TEXT PASSAGE:

----

To such an intriguing juxtaposition - a poet judge spying the sacred in serial sinners - you can add that Reynard is a Roman Catholic who finds poetry more serene than the prayers uttered in church.

"Some people would probably question how Catholic I really was, because I confess to not getting it most of the time," he said during a break in the retreat he and his wife, poet and journalist Judith Valente, led in Cambridge.

Wherefore, I find it is not your fault, Danny, that you have Post-Traumatic Stress Disorder, Oppositional Defiant Disorder, and R-O bipolar illness. Or that you are under the influence of Depakote 500 mg, Zoloft 200 mg, and Seroquel 40 mg. But it is your responsibility not to swallow shampoo or thumbtacks, not to run away, steal gas, shoplift matches from Dollar General, not to knife your neighbor or your nurse during the manic phase of your moon, the unspeakable sorrow hidden behind your chaotic chronicle . . . Blessed son, I hold you in my hand, so helpless to help, so blind to watch over you in your garden of griefs.

"Juvenile Day," which Reynard wrote after handling the case of a boy allegedly abused by his mother and her string of boyfriends, tried to convey religion's message "about the oneness of all of us," he said in an interview.

Pray for such insights as he might, he finds them elusive at Mass. "But I do get those aspirations [of prayer] realized when I read a poem that returns me to an intensely focused moment about what really is."

He suggests that poetry helps him focus on the present, rather than the past or future, where, he and Valente contend, we clock most of our mental time in the busy-ness of life.

Reynard and Valente, also Catholic, hold periodic retreats to pass on their belief that poetry illuminates the divine in the shadows of daily existence.

----

WHAT TO WORK ON: Please list the three medications, with their doses, that Danny is said to be under the influence of in the passage about Reynard, the poet judge.

DATA PROVIDED:
----

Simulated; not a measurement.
{"formula": "Sr2BiV3O11", "space_group": "P-1", "property": "surface energy and band edges", "of": {"face": "(1 0 0)", "termination": "half a plane of O, with O at 0.27 Å, half a plane of O at 0.40 Å and V at 1.13 Å beneath it as cut"}, "method": {"name": "r²SCAN on a slab, with HSE06 for the band edges that are marked so", "program": "dft", "known_error": "In our tests on ten faces, ionisation energies were on average 0.4 eV off in HSE06 and 0.8 in r²SCAN, and up to 1.1 and 1.7 too low (MgO), and seven faces' affinities 0.3 and 0.4 eV off on average, and up to 0.9 and 1.2; the surface energy is untested."}, "notes": ["The band edges are the crystal's own, and leave out the face's states in the gap.", "The cut isn't flat, but goes round some atoms.", "The cut breaks 8.5 Sr–O (2.47 to 2.81 Å) and 5.6 Bi–O (2.20 to 2.36 Å) bonds per nm², for the two new faces together.", "The slab is bare and stoichiometric. A learned potential (PET-OMat) chose its cut and starting positions, from which r²SCAN relaxed it, with its middle held. A reconstruction may have been missed."], "values": {"surface_energy_J_per_m2": 0.48, "ionisation_energy_eV": 7.39, "electron_affinity_eV": 4.34, "ionisation_energy_hse06_eV": 7.93, "electron_affinity_hse06_eV": 3.89, "gap_at_face_eV": 2.86, "filled_surface_states_above_valence_top_eV": 0.19, "tensile_surface_stress_averaged_over_directions_N_per_m": 1.0, "outer_atoms_move_out_from_slab_middle_A": {"O": -0.18}}, "structure": {"cell": {"a": 6.984, "b": 7.009, "c": 10.225, "alpha": 98.87, "beta": 95.76, "gamma": 92.54}, "sites": [["Sr", "2i", 0.147, 0.2543, 0.4761], ["Sr", "2i", 0.1583, 0.6079, 0.8646], ["Bi", "2i", 0.3468, 0.076, 0.1406], ["V", "2i", 0.1392, 0.1114, 0.8351], ["V", "2i", 0.3423, 0.7634, 0.5391], ["V", "2i", 0.3683, 0.5769, 0.237], ["O", "2i", 0.0451, 0.0578, 0.2327], ["O", "2i", 0.084, 0.2584, 0.9726], ["O", "2i", 0.1634, 0.4655, 0.2633], ["O", "2i", 0.1861, 0.9139, 0.489], ["O", "2i", 0.2002, 0.2576, 0.7301], ["O", "2i", 0.1998, 0.6041, 0.5986], ["O", "2i", 0.3276, 0.7493, 0.1375], ["O", "2i", 0.3285, 0.9719, 0.8927], ["O", "2i", 0.4686, 0.1264, 0.3506], ["O", "2i", 0.4734, 0.6596, 0.4055], ["O", "2i", 0.4926, 0.4026, 0.1561]], "relaxed_in": "r²SCAN", "starting_structure": "a calculated one from the Materials Project", "slab": {"atoms": 102, "thickness_A": 20.8, "surface_cell": {"a": 7.01, "b": 10.22, "gamma": 98.9}}}, "ground_state": {"method": "r²SCAN", "program": "dft", "energy_above_hull_meV_per_atom": 0, "magnetic_order": "none"}, "notes_on_the_results": {"notes": ["The values leave out spin–orbit coupling, which takes the crystal's gap from 3.05 to 2.96 eV, and can move both band edges.", "Another cut of this face gives 0.56 J/m².", "The remaining notes are on the crystal's structure and ground state.", "Without spin–orbit coupling, a wide gap in r²SCAN of an oxide of Bi is typically within about 10% of the measured edge of absorption."]}, "run_times": {"this_property": ["The learned potential PET-OMat, first guess at the structure, which DFT may not use (34 atoms): 16 s on 4 vCPUs (AMD EPYC).", "The learned potential PET-OMat, screening and relaxations of candidate slabs, 4 runs: from 2.7 min (at most 128 atoms, 1 face) to 13 min (at most 128 atoms, 12 faces) on 16 vCPUs (AMD EPYC), summing to 26 min.", "r²SCAN relaxation in a fixed cell, 8 runs (cell with vacuum): from 43 s (68 atoms, 6 k-points, 7 steps) to 88 s (102 atoms, 6 k-points, 8 steps) on 16 vCPUs (AMD EPYC), summing to 8.1 min.", "r²SCAN single point, 15 runs: from 9 s (68 atoms, 4 k-points, cell with vacuum) to 48 s (102 atoms, 6 k-points, cell with vacuum) on 16 vCPUs (AMD EPYC), summing to 6.2 min.", "r²SCAN single point with band energies, 5 runs: from 7 s (34 atoms, 18 k-points, bands at 1 k-point) to 1.7 min (102 atoms, 6 k-points, bands at 17 k-points, cell with vacuum) on 16 vCPUs (AMD EPYC), summing to 5.9 min.", "r²SCAN single point with band energies (34 atoms, 12 k-points, bands at 1 k-point): 27 s on 4 vCPUs (Intel Xeon).", "HSE06 single point with band energies (34 atoms, 12 k-points, bands at 2 k-points): 36 s on 16 vCPUs (AMD EPYC).", "HSE06 single point, 4 runs (68 atoms, 4 k-points, cell with vacuum): 82 s to 2.2 min each on 16 vCPUs (AMD EPYC), summing to 6.9 min.", "Together these used 14 vCPU-hours.", "These runs were for 4 cuts of its faces together."]}}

----

TASK RESULT:
- Depakote 500 mg
- Zoloft 200 mg
- Seroquel 40 mg